• _Required work_:
Copy out the entries below exactly as they stand, but only from the line containing "CsCl-type AlIr by" through the line containing "Calculated properties".
*** Given data
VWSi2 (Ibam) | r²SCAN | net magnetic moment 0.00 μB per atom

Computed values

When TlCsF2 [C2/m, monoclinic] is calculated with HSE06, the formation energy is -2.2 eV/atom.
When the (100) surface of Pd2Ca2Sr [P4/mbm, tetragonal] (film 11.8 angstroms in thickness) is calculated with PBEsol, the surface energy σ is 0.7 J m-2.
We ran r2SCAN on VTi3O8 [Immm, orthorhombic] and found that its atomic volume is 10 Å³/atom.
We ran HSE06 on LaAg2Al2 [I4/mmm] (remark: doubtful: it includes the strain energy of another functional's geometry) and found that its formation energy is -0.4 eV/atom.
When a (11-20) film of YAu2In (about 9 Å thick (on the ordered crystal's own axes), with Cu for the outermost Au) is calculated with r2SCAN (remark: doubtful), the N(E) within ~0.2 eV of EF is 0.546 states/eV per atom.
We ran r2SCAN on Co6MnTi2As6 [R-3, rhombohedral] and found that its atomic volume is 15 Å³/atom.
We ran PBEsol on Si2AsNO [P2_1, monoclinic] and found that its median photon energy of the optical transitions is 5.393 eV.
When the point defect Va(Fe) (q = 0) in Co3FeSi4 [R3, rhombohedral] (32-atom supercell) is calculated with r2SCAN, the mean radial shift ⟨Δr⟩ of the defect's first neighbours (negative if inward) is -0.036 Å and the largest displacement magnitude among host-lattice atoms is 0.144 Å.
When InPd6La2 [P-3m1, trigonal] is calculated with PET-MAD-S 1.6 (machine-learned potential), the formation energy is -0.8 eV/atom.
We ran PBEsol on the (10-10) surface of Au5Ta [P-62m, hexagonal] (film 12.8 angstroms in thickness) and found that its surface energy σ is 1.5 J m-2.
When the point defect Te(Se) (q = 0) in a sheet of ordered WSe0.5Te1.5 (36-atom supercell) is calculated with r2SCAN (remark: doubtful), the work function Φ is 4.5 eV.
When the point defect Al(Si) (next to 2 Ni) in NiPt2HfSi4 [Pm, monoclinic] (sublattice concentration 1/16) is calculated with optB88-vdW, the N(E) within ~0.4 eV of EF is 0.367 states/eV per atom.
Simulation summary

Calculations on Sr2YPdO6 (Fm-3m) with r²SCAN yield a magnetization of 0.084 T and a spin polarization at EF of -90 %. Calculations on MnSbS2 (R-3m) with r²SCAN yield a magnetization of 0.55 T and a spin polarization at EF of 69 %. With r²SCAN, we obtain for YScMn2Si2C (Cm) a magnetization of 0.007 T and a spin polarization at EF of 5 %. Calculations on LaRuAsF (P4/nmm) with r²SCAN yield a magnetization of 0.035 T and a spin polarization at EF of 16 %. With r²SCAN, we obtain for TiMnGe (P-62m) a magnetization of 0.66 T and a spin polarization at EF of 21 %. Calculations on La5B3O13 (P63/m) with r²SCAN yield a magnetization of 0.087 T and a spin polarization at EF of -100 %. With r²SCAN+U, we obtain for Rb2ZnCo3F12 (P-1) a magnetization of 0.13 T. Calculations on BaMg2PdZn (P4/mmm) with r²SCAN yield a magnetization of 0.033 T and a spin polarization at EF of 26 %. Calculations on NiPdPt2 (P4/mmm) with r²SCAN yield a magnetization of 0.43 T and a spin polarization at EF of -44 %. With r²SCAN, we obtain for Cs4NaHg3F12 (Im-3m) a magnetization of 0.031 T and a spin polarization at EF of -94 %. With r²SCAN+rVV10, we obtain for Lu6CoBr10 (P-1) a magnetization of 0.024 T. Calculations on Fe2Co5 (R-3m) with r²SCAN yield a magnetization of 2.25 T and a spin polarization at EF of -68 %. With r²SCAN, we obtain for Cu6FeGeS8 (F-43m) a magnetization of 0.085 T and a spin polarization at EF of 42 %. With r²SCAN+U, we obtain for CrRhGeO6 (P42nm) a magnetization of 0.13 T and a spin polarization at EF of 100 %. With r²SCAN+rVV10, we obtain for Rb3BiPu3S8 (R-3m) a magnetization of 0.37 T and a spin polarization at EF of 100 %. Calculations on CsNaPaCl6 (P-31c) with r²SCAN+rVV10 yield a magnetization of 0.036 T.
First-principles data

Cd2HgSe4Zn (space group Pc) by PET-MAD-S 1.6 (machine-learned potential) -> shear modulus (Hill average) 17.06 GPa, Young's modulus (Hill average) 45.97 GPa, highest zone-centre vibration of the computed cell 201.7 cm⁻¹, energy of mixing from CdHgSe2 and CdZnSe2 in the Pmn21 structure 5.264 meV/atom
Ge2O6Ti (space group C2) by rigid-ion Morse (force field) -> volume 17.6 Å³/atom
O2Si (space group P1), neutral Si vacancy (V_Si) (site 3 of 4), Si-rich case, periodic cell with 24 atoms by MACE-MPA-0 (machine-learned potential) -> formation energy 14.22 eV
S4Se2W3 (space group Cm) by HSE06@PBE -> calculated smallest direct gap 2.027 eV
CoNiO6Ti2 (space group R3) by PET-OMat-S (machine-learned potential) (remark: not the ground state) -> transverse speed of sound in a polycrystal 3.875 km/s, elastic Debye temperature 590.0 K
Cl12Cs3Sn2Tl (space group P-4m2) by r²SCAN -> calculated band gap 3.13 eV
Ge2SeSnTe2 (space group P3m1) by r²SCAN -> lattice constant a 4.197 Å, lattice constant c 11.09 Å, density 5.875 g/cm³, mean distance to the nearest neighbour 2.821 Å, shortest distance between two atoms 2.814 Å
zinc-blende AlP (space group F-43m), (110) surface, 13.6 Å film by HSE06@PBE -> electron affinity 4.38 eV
******
*** Given data
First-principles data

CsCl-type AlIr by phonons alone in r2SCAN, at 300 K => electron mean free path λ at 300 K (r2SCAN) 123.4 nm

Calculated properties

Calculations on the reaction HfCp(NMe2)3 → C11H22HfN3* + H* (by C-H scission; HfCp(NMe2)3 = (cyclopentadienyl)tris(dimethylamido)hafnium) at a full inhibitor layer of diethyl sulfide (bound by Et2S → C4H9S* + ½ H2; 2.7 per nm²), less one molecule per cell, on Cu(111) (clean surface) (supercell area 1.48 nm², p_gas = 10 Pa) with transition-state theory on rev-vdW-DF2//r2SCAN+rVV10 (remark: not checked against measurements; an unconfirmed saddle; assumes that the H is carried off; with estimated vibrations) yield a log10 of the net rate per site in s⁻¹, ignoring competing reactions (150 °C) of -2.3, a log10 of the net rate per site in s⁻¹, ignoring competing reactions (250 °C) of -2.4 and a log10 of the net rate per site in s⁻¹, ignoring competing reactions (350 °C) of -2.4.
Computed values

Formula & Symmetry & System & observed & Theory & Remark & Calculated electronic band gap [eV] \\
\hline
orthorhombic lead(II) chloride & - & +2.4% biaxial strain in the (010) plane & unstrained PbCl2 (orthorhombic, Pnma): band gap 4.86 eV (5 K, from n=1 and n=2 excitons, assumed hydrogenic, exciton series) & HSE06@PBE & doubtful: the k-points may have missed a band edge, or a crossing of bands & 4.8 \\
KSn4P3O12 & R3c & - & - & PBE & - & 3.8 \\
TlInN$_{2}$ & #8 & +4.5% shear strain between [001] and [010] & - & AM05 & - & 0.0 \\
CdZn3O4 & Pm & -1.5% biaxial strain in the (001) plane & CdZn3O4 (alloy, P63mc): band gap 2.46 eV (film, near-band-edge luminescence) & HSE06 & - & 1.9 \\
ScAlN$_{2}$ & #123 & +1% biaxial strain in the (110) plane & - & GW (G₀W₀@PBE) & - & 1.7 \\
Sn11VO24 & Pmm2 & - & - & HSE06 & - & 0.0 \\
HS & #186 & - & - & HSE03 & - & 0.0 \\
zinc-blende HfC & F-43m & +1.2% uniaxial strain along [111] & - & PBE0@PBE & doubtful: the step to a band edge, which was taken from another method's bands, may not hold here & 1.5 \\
******
• _Your solution_:
CsCl-type AlIr by phonons alone in r2SCAN, at 300 K => electron mean free path λ at 300 K (r2SCAN) 123.4 nm

Calculated properties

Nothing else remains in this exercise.